With all the talk going on about "imperfect" children and how they're better off dead, this is a timely message from Archbishop Chaput.
It's a simple fact: Raising a child with disabilities can be difficult.That really does tell it. All of the questions we face really come down to a decision to love. Life is imperfect but even at it's most imperfect it is a gift. When we cease to see life as a gift, it becomes a commodity. And when life becomes a commodity it is subject to a cost/benefit analysis as to whether you deserve to live. And that's pretty dangerous territory, isn't it. Because who are the bean counters? Who decides who should live or die? Who would even want that responsibility? Not me. I would rather just open myself to love others, not gauge their usefulness to me or to society in general.
The real choice in accepting or rejecting a child with special needs is never between some imaginary perfection and imperfection. None of us is perfect. No child is perfect. The real choice in accepting or rejecting a child with special needs is between love and unlove; between courage and cowardice; between trust and fear. That's the choice in our personal lives. And that's the choice in our life as society.
Most children with disabilities have a lifelong variety of health challenges, some of them serious. Government help is a mixed bag. Services for the disabled -- who often lack the resources, voting power and lobbyists to defend their interests - are tenuous. In some places, the law requires good support and care, but legislators ignore their funding obligations, and no one holds them accountable. The ugly economic reality about persons who are disabled is that, in purely utilitarian terms, they're never worth the investment.

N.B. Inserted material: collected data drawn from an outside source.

Relaxed structures from a DFT study of the aqueous cleavage of the Si-Si bond of SiH(OH)2-SiH3 (a cluster model of silicon) by OH⁻; 3 further explicit waters

They can include metastable forms and fragments. Learned potentials proposed many of the starting structures.

The reactants' complex (13 H, 6 O and 2 Si atoms, charge -1, singlet), relaxed in B3LYP-D4 in a continuum of water:
21
pbc="F F F"
O -1.283 0.374 1.073
Si -0.038 -0.229 1.882
O 1.352 0.693 1.767
Si 0.484 -2.421 1.146
O 1.582 1.797 -0.746
O -0.935 2.74 -0.038
O -1.69 -0.632 -1.299
O 0.791 -0.314 -2.373
H -1.572 -0.232 -0.373
H -0.266 -0.289 3.362
H 1.543 1.052 0.864
H 1.483 -3.085 2.036
H -0.711 -3.315 1.114
H 1.067 -2.44 -0.227
H -1.116 1.85 0.403
H -1.563 2.792 -0.774
H 0.715 2.247 -0.602
H -2.353 -0.079 -1.737
H -0.127 -0.45 -2.016
H 1.273 -1.113 -2.108
H 1.362 1.052 -1.355

The products' complex (13 H, 6 O and 2 Si atoms, charge -1, singlet), relaxed in B3LYP-D4 in a continuum of water:
21
pbc="F F F"
O 0.903 -0.814 1.555
Si -0.7 -1.229 1.427
O -1.581 -0.139 0.675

That's the bad news. But there's also a lot of good news. A baby with Down syndrome birthed in 1944, the year when I was born, could expect to live about 25 years. Many spent their entire lives shut up in public institutions. Today, people with Down syndrome often survive into their 50s and 60s. Most can enjoy happy, productive lives. Most live with their families or share group homes with modified supervision and some measure of personal autonomy. Many hold steady jobs in the workplace. Some marry. A few have even attended college.
And just as some prejudiced people resent the imperfection, the inconvenience and the expense, of persons with disabilities, many other people of "normal" health and intellect see in such persons an invitation to be healed of their own sins and failures by learning how to love.
God asked us to love others, not measure their worth.